== WORK TO COMPLETE ==
Look over the material for the string "highest". Copy every line where it turns up.

== INFORMATION SHOWN ==
AsFe2 [P4/nmm] by r2SCAN+D4 -> shear modulus (isotropic average) 32.6 GPa, aggregate Young's modulus 89.1 GPa, polycrystalline Poisson's ratio ν 0.365, elastic stiffness coefficient c11 148 GPa, elastic stiffness coefficient c12 76.7 GPa, elastic stiffness coefficient c13 87.2 GPa
KEuSiS4 [P21] by vdW-DF2 -> V/N 27.2 A^3/atom [measured: volume 24.64 Å³/atom (170 K, diffraction)]
AlB2-type B2Nb by revPBE+D3 -> V/N 8.9 A^3/atom
rock-salt NV by revTPSS -> longitudinal wave velocity vl 8.94 km/s, S-wave velocity VS 4.96 km/s, Debye temperature 794 K [measured: Debye temperature 527 K (NaCl type, 298 K, diffraction, X-ray Debye-Waller factors)]
kieserite-type FeSO4·H2O by vdW-DF-cx -> elastic stiffness coefficient c33 69.2 GPa, elastic stiffness coefficient c44 25.8 GPa, elastic stiffness coefficient c66 26.1 GPa
defect chalcopyrite In2Te4Zn by r2SCAN+rVV10 -> V/N 33.4 A^3/atom
CaO6Ta2 [Pnma] by PBE0 -> high-frequency relative permittivity 4.22
diamond cubic Si by hybrid DFT (HSE06) -> bulk modulus 98 GPa [measured: bulk modulus 99 GPa (diamond)]
NiPS3 [C2/m] by revPBE+D3 (remark: D3 may have made this false) -> lattice constant a 5.722 angstrom, b 9.920 angstrom, c 6.249 angstrom, lattice angle β 107.20 degrees [measured: a = 5.81 Å (on the paper's own axes)]
gamma-Ni31Si12 by vdW-DF2 -> formation energy from the elements -0.27 eV/atom [measured: formation enthalpy -1850 kJ/mol]
millerite (NiS) [R3m] by DFT-LDA -> V/N 12.8 A^3/atom [measured: volume 14.02 Å³/atom (diffraction)]
Cr2O3 [R-3c] by PBE+U -> lattice constant a 5.025 angstrom, c 13.749 angstrom [measured: a = 4.959, c = 13.593 Å (powder XRD)]
wurtzite BeO [P63mc], using the r²SCAN-relaxed structure by r2SCAN0 -> calculated Eg^dir 10.89 eV [measured: band gap 10.6 eV]
rock-salt AsYb by PBE+D3 -> Yb spin moment 0.00 μ_B [measured: ordered moment 0.82 μB (for Yb)]
demicheleite-(I) (BiIS) [Pnma], lattice parameters and atomic positions from r2SCAN+rVV10 by HSE06 with spin-orbit coupling -> calculated E_gap 1.67 eV [measured: band gap 1.59 eV]
zircon-type O4PTb by r2SCAN+D4 -> low-frequency dielectric constant 8.3 [measured: static permittivity 8.5 (ceramic, microwave frequency)]
GaPd2Zr [Fm-3m] by DFT (PBEsol) -> lattice constant a 6.369 angstrom [measured: a = 6.375 Å (polycrystal, powder XRD)]
MgZn2-type Al2Hf by optB86b-vdW -> lattice constant a 5.230 angstrom, c 8.663 angstrom [measured: a = 5.23, c = 8.651 Å (Zn2Mg type)]
CdI2-type VCl2 [P-3m1] by hybrid DFT (HSE06) -> calculated Eg^dir 4.35 eV
T′-CuNd2O4 by DFT-LDA -> V/N 13.0 A^3/atom [measured: volume 13.53 Å³/atom (diffraction)]
Mo4O15Y2 [P21/c] by PBE0 -> calculated Eg^dir 5.80 eV
Magnéli phase O9V5 [P-1] by DFT (PBEsol) -> calculated E_gap 0.00 eV [measured: band gap 0.2 eV]
alpha-NbO2 by B3LYP -> low-frequency dielectric constant 24.4 [measured: static permittivity 28 (low-temperature phase (distorted rutile), in the basal plane, 298 K, IR reflectance oscillator fit)]
Eu2W3O12 [C2/c] by DFT (PBE) -> lattice constant a 7.809 angstrom, b 11.651 angstrom, c 11.643 angstrom, lattice angle β 109.83 degrees
fcc Rh by PET-MAD, Reuss's bound at 300 K, on a structure that the potential relaxed and DFT didn't -> bulk modulus 231 GPa [measured: bulk modulus 270.4 GPa (298 K, isothermal)]
spinel LiO4Ti2 by RPBE -> Ti spin moment 0.00 μ_B
Pb3BiV3O12 [Cc] by DFT (r2SCAN) -> formation energy from the elements -2.10 eV/atom
Ce3Ga3Ge2O10S3 [P-62c] by HSEsol -> Ce spin moment 0.94 μ_B
BiISe [Pnma] by rVV10 -> formation energy from the elements -0.41 eV/atom [measured: formation enthalpy -102.4 kJ/mol (powder, 298 K, EMF with an ionic-liquid electrolyte)]
LiCrGe2O6 [P21/c] by rVV10 -> lattice constant a 9.692 angstrom, b 8.799 angstrom, c 5.392 angstrom, lattice angle β 103.15 degrees [measured: a = 9.792, b = 8.715, c = 5.335 Å (monoclinic pyroxene, low-temperature, 2 K, neutron powder diffraction, on the paper's own axes)]
cubic Laves phase Co2Hf by rVV10 -> lattice constant a 6.893 angstrom [measured: a = 6.896 Å (C15, 298 K)]
Cs2PdSe8 [I41/acd] by DFT-LDA -> lattice constant a 14.578 angstrom, c 12.454 angstrom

| Crystal | Space group | Case | Theory | Remark | Result | experiment |
|---|---|---|---|---|---|---|
| LuCuCl4 | I41/a | - | r2SCAN+rVV10 | - | average volume per atom 21.0 A^3/atom | - |
| BaCu2O2 | Pna21 | - | r²SCAN | - | mass per unit volume 5.13 g/cm³; crystal binding energy relative to isolated atoms 4.50 eV atom⁻¹ | - |
| CoVO4 | No. 42 | - | r²SCAN | - | average volume per atom 10.8 A^3/atom | - |
| K2CuMnF6 | No. 123 | - | r2SCAN+U | - | maximum magnetic moment on an individual atom 4.11 Bohr magnetons; magnetization 0.34 T; magnitude of the spin polarisation of the Fermi-level density of states 100 %; ferromagnetic stabilization energy relative to the lowest competing magnetic order 13.5 meV per magnetic atom | - |
| BaZn2Ge2 | I4/mmm | - | r²SCAN | - | average volume per atom 21.6 A^3/atom | - |
| CaYAlO4 | No. 107 | - | HSE06 | - | net magnetization 0.00 μB per atom | - |
| Sr2PbTiO6 | No. 87 | - | r2SCANh | - | average volume per atom 13.1 A^3/atom | - |
| MnFe6As | No. 139 | - | r²SCAN | - | mass per unit volume 7.94 g/cm³; crystal binding energy relative to isolated atoms 4.23 eV atom⁻¹; DOS(E_F) 0.592 per eV per atom | - |
| AgBa2IO6 | No. 87 | - | HSE06 | - | calculated smallest valence-to-conduction band separation at the same k-point 1.88 eV | - |
| NiCr2Se4 | No. 12 | - | r2SCAN+rVV10 | - | calculated smallest valence-to-conduction band separation at the same k-point 0.34 eV | - |
| ordered Cs0.5Rb0.5Cl | No. 123 | - | r2SCAN+rVV10 | - | mass per unit volume 3.78 g/cm³; energy relative to the most stable decomposition products 6 meV/atom; crystal binding energy relative to isolated atoms 3.36 eV atom⁻¹ | - |
| BiCmCl6 | No. 147 | - | r2SCAN+D4 | the magnetic order is undecided | maximum magnetic moment on an individual atom 6.77 Bohr magnetons; magnetization 0.41 T; ferromagnetic stabilization energy relative to the lowest competing magnetic order 0.0 meV per magnetic atom | - |
| MgBe2O3 | No. 36 | - | HSE06 | - | average volume per atom 8.1 A^3/atom | - |
| Na3LaO3 | No. 162 | - | r²SCAN | - | ΔH_f -2.10 eV atom⁻¹ | - |
| LiYSn | No. 62 | - | r²SCAN | - | ΔH_f -0.77 eV atom⁻¹ | - |
| MnCoNiSb | No. 216 | - | r²SCAN | - | ΔH_f -0.11 eV atom⁻¹ | - |
| SrCaMn2O2S2 | P3m1 | - | r²SCAN | - | stabilisation energy of the lowest-energy order found (collinear or non-collinear) with respect to the candidate's own magnetic order 14.4 meV per magnetic atom; energy lowering due to spin noncollinearity with the structure frozen 13.4 meV per magnetic atom; ∠(S_i, S_j) for the closest spins that are neither parallel nor antiparallel 120 °; energy gain of noncollinear order over the lowest collinear state 12.0 meV per magnetic atom; energy gain of noncoplanar order over the lowest coplanar or collinear state 0.0 meV per magnetic atom; ΔE = E(FM) − E(lowest order, noncollinear included) 126 meV per magnetic atom | - |
| BeSO4 | No. 220 | - | r²SCAN | - | average volume per atom 12.2 A^3/atom | BeSO4 (I-4): volume 11.59 Å³/atom (diffraction) |
| BaMnGa | P4/nmm | double counting: fixed, kelvin: 600 | PBEsol+DMFT at 600 K with a fixed double counting | - | magnetic-ion contribution to the states at the poorer edge of the DMFT gap (0 if there is no gap or a wide band sets it) 0.0 % | - |
| Na4Cu4Se3S | P63/mmc | - | DD-r2SCANH with spin-orbit coupling | - | DD-r2SCANH minimum direct gap minus fundamental gap 0.00 eV | - |
| As2Te | No. 164 | - | r2SCAN+D4 | - | net magnetization 0.00 μB per atom | - |
| Cs4Pu3O12 | No. 71 | - | r²SCAN | - | ΔH_f -2.38 eV atom⁻¹ | - |
| MgNiO(OH)F | No. 59 | - | r2SCAN+U | - | net magnetization 0.00 μB per atom | - |
| NpOF2 | No. 186 | - | r2SCAN+rVV10 | - | maximum magnetic moment on an individual atom 2.62 Bohr magnetons; magnetization 0.74 T; ferromagnetic stabilization energy relative to the lowest competing magnetic order 1 meV per magnetic atom | - |
| CuIn5Te8 | P-42m | - | r2SCAN+rVV10 | - | average volume per atom 34.1 A^3/atom | - |
| NaCl-type BaO | - | - | r2SCANh | - | calculated smallest valence-to-conduction band separation at the same k-point 3.11 eV; mass per unit volume 6.01 g/cm³; energy relative to the most stable decomposition products -520 meV/atom | smallest direct gap 3.98 eV (NaCl type, single crystal, 2 K, direct gap at X point), density 5.992 g/cm³ |
| Rb3Cd2As2F13 | No. 12 | anion: F | r²SCAN | - | reaction energy for hydrolysis to HF 0.23 eV per H₂O | - |
| LiBeAlO3 | No. 186 | - | r²SCAN | - | average volume per atom 7.6 A^3/atom | - |
| CaTe | No. 194 | nonmagnetic calculation | PBE | - | calculated smallest valence-to-conduction band separation at the same k-point 1.40 eV | - |
| BaPt(CN)4 | No. 12 | - | r2SCAN+rVV10 | - | average volume per atom 23.5 A^3/atom | - |
| Bi2O2S | No. 58 | - | r2SCAN+rVV10 | - | mass per unit volume 9.09 g/cm³; energy relative to the most stable decomposition products -45 meV/atom; crystal binding energy relative to isolated atoms 3.89 eV atom⁻¹ | - |
| LiMgFeF6 | No. 146 | - | r2SCAN+U | - | ΔH_f -3.15 eV atom⁻¹ | - |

Computed values

Q: What does HSE06 give for C₁₀H₁₈O₆ (No. 14)?
A: The theoretical lowest direct bandgap is 7.00 eV and the theoretical SOC-corrected band gap is 6.73 eV.

Q: What does HSE06 give for Cd1 Cl8 Tl6 (No. 225)?
A: The theoretical lowest direct bandgap is 3.25 eV, the theoretical SOC-corrected band gap is 3.04 eV and the theoretical direct band gap with SOC is 3.04 eV.

Task: estimate the HSE06 result for As2 Na2 Th1 (No. 164).
Answer: theoretical lowest direct bandgap 2.09 eV, theoretical SOC-corrected band gap 1.67 eV and theoretical direct band gap with SOC 2.02 eV

When FeAs2 (Pnnm) is measured, the band gap is 0.22 eV (marcasite/loellingite type, thermal gap, from slope Eg/2kT, intrinsic above 170 K, resistivity vs temperature).
Task: estimate the HSE06 result for FeAs2 (Pnnm).
Answer: theoretical lowest direct bandgap 1.74 eV and theoretical SOC-corrected band gap 1.29 eV

Task: estimate the HSE06 result for PbCe4S8 (C2/m).
Answer: theoretical lowest direct bandgap 1.13 eV

Q: What does r2SCAN give for Cu1 S1 Sc1 Sr1 Te2 (No. 63)?
A: The theoretical lowest direct bandgap is 0.90 eV and the theoretical SOC-corrected band gap is 0.46 eV.

Q: What does HSE06 give for F4 K1 Pd1 (No. 63)?
A: The theoretical lowest direct bandgap is 2.46 eV.

Q: What does GW (G0W0 from r2SCAN) give for Ca1 P4 Sr2 (No. 43)?
A: The theoretical lowest direct bandgap is 1.88 eV, the QP renormalization factor Z_VBM is 0.75, the quasiparticle renormalization factor Z at the CBM is 0.77, the theoretical SOC-corrected band gap is 1.72 eV and the theoretical direct band gap with SOC is 1.88 eV.

Q: What does HSE06 give for LaNb7O12 (P21/c)?
A: The theoretical lowest direct bandgap is 1.21 eV and the theoretical SOC-corrected band gap is 1.21 eV.

Q: What does HSE06 give for AcPSe (I4mm)?
A: The theoretical lowest direct bandgap is 0.64 eV, the theoretical SOC-corrected band gap is 0.62 eV and the theoretical direct band gap with SOC is 0.65 eV.

Task: estimate the HSE06 result for F5 Hg1 Pd1 (No. 15).
Answer: theoretical lowest direct bandgap 2.39 eV

Q: What does GW (G0W0 from r2SCAN) give for K2Sn(OH)6 (R-3)?
A: The theoretical lowest direct bandgap is 7.18 eV, the QP renormalization factor Z_VBM is 0.79, the quasiparticle renormalization factor Z at the CBM is 0.86, the theoretical SOC-corrected band gap is 7.18 eV and the theoretical direct band gap with SOC is 7.18 eV.

Q: What does HSE06 give for Cl8 H2 Mo1 Tl1 (No. 2)?
A: The theoretical lowest direct bandgap is 1.42 eV.

Task: estimate the r2SCAN+rVV10 result for Ag1 Bi1 Ca1 Te3 (No. 11).
Answer: theoretical lowest direct bandgap 1.27 eV and theoretical SOC-corrected band gap 0.32 eV

Task: estimate the HSE06 result for Au1 Be1 Cs1 S2 (No. 67).
Answer: theoretical lowest direct bandgap 2.02 eV, theoretical SOC-corrected band gap 1.82 eV and theoretical direct band gap with SOC 1.83 eV

Task: estimate the HSE06 result for Dy1 O6 Pm2 Rb3 (No. 12) (remark: 4f levels left out).
Answer: theoretical lowest direct bandgap 5.00 eV

Experiment gives Ba2 O5 W1 (Pnma) a band gap of 3.9 eV (powder, UV-vis diffuse reflectance).
Q: What does GW (G0W0 from r2SCAN) give for Ba2 O5 W1 (No. 62)?
A: The theoretical lowest direct bandgap is 4.75 eV, the QP renormalization factor Z_VBM is 0.75, the quasiparticle renormalization factor Z at the CBM is 0.80, the theoretical SOC-corrected band gap is 4.68 eV and the theoretical direct band gap with SOC is 4.72 eV.

Q: What does HSE06 give for C₄H₆N₂O₇SSr (No. 2)?
A: The theoretical lowest direct bandgap is 4.44 eV and the theoretical SOC-corrected band gap is 4.42 eV.

Task: estimate the HSE06 result for I6 In1 Mg1 Sc1 (No. 149).
Answer: theoretical lowest direct bandgap 2.42 eV, theoretical SOC-corrected band gap 2.28 eV and theoretical direct band gap with SOC 2.37 eV

Task: estimate the HSE06 result for Cl3 K7 O2 (No. 139).
Answer: theoretical lowest direct bandgap 2.22 eV and theoretical SOC-corrected band gap 2.22 eV

Q: What does HSE06 give for FrZnAmTe3 (Cmcm)?
A: The theoretical lowest direct bandgap is 0.77 eV.

Q: What does r2SCAN give for F6 Na1 Rb5 (No. 12)?
A: The theoretical lowest direct bandgap is 6.33 eV.

Q: What does HSE06 give for AcP3N6 (Ibam)?
A: The theoretical lowest direct bandgap is 3.05 eV, the theoretical SOC-corrected band gap is 2.79 eV and the theoretical direct band gap with SOC is 3.05 eV.

Task: estimate the HSE06 result for As1 Cs1 H2 (No. 59).
Answer: theoretical lowest direct bandgap 2.55 eV and theoretical SOC-corrected band gap 2.53 eV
Computed values

Calculations on monoclinic Al2 Cd3 P4 in C2/c, No. 15 with DFT (PBEsol) yield a bulk modulus B of 45 GPa.

Calculations on monoclinic Mg6 Se1 Te5 in C2/m, No. 12 (-3.6% axial strain in the [010] direction) with WC yield a strain energy per atom of 8.933 meV/atom and a uniaxial stress (+ tensile, − compressive) of -3.229 GPa.

With DFT (PBEsol), we obtain for Mn3Sb in Cmcm (remark: doubtful: it relaxed to a cell whose proportions differ from the given one's by over 8%) a density of states N(E) averaged over approximately EF ± 0.2 eV of 0.880 states/eV per atom, a degree of spin polarisation around EF of 16.79 % and a maximum local spin moment of 3.093 μ_B.

Calculations on triclinic Cr3 Ni1 P4 in P-1, No. 2 with DFT (PBEsol) (remark: not the ground state) yield a density of states N(E) averaged over approximately EF ± 0.4 eV of 0.727 states/eV per atom, a degree of spin polarisation around EF of -0.89 %, a maximum local spin moment of 1.281 μ_B and a relative energy E_rel (reference: Pm ordering) of 26.02 meV/atom.

With PET-OMat-S (machine-learned potential), we obtain for tetragonal Al4 Se2 Si1 Sn1 in I-4, No. 82 a formation energy of -0.25 eV per atom.

Calculations on trigonal Al2 Ir3 Mn1 in P-3m1, No. 164 (↑↑↓↓ spin order) with N12 yield a maximum local spin moment of 3.374 μ_B.

With WC, we obtain for trigonal Pb2 Se3 Te1 Zn2 in P3m1, No. 156 a computed Eg^dir of 1.089 eV.

With DFT (PBEsol), we obtain for monoclinic As1 Ni1 Ta2 in P21/m, No. 11 a density of states N(E) averaged over approximately EF ± 0.2 eV of 0.516 states/eV per atom.

Calculations on SrFeBi2O6 in R3 with MS1 yield a maximum local spin moment of 4.042 μ_B.

With HISS, we obtain for CaInSn in P63/mmc (remark: doubtful) a density of states N(E) averaged over approximately EF ± 0.2 eV of 0.259 states/eV per atom.

With hybrid DFT (HSE06), we obtain for tetragonal Al1 Pd6 Te1 in P4/mmm, No. 123 a bulk modulus B of 160 GPa.

With TPSSh, we obtain for orthorhombic Mg1 S4 Ta2 in Imm2, No. 44 (pressurized to 4 GPa) a computed Eg^dir of 0.979 eV.

With rVV10, we obtain for Pb4H6Cl10Si4 in P-1 (-3.6% uniaxial strain along [100]) a harmonic average of the effective mass of holes over crystal directions of 3.876 m0, a strain energy per atom of 1.768 meV/atom and a uniaxial stress (+ tensile, − compressive) of -0.371 GPa.

Calculations on cubic Ni4 Sb1 Zr1 in F-43m, No. 216 with PBEsol+DMFT yield a largest screened d-shell local moment in the paramagnetic phase of 0.137 μ_B, a highest instantaneous on-site magnetic moment of the d electrons of 1.006 μ_B and a quasi-particle mass in units of the bare band mass of 1.572.

Calculations on BeMnO2 in I-42d with DFT (PBEsol) (remark: not the ground state) yield a lowest Γ-point phonon frequency excluding acoustic modes (imaginary reported as negative) of 178.6 cm^-1.

With DFT (r2SCAN), we obtain for MgZrRhIn in F-43m a bulk modulus B of 124 GPa.

With SevenNet-l3i5 (machine-learned potential), we obtain for rhombohedral Ga2 In2 Se1 Te3 in R3m, No. 160 (-3.6% (0001) biaxial strain, out-of-plane dimension fixed) a strain energy per atom of 22.71 meV/atom and an average in-plane stress (σxx + σyy)/2 (tensile > 0) of -3.928 GPa.

With BLYP, we obtain for trigonal Ge1 O6 Ta1 Y1 in P312, No. 149 (remark: doubtful: it includes the strain energy of another functional's geometry) a relative energy E_rel (reference: P-31c ordering) of 1.837 meV/atom.

With hybrid DFT (HSE06), we obtain for Ba4Cu2Au in P1 (P1 order) (remark: doubtful: it includes the strain energy of another functional's geometry) a relative energy E_rel (reference: C2/m ordering) of -0.402 meV/atom.

With MACE-MPA-0 (machine-learned potential), we obtain for tetragonal Ba2 Br1 Cl1 Cu1 O2 in I4mm, No. 107 (remark: without LO-TO splitting) a highest-frequency Γ mode without LO–TO splitting of 338 cm^-1.

Calculations on tetragonal Ag1 Bi2 Cu1 O2 S2 in P-4m2, No. 115 with DFT-LDA yield a computed Eg^dir of 0.590 eV.

Calculations on RbLiPbF6 in P312 with hybrid DFT (HSE06) yield an electron effective mass m* of 1.08 m0.

Calculations on monoclinic Al2 Ga1 N4 Y1 in C2/m, No. 12 with SevenNet-0 (machine-learned potential) yield a cell volume per atom of 10.6 Å³ per atom.

Calculations on cubic Ni5 U1 in F-43m, No. 216 (+3% biaxial strain parallel to (001)) with DFT (PBEsol) yield a lowest Γ-point phonon frequency excluding acoustic modes (imaginary reported as negative) of 79.68 cm^-1.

== TASK OUTPUT ==
Calculations on cubic Ni4 Sb1 Zr1 in F-43m, No. 216 with PBEsol+DMFT yield a largest screened d-shell local moment in the paramagnetic phase of 0.137 μ_B, a highest instantaneous on-site magnetic moment of the d electrons of 1.006 μ_B and a quasi-particle mass in units of the bare band mass of 1.572.
With MACE-MPA-0 (machine-learned potential), we obtain for tetragonal Ba2 Br1 Cl1 Cu1 O2 in I4mm, No. 107 (remark: without LO-TO splitting) a highest-frequency Γ mode without LO–TO splitting of 338 cm^-1.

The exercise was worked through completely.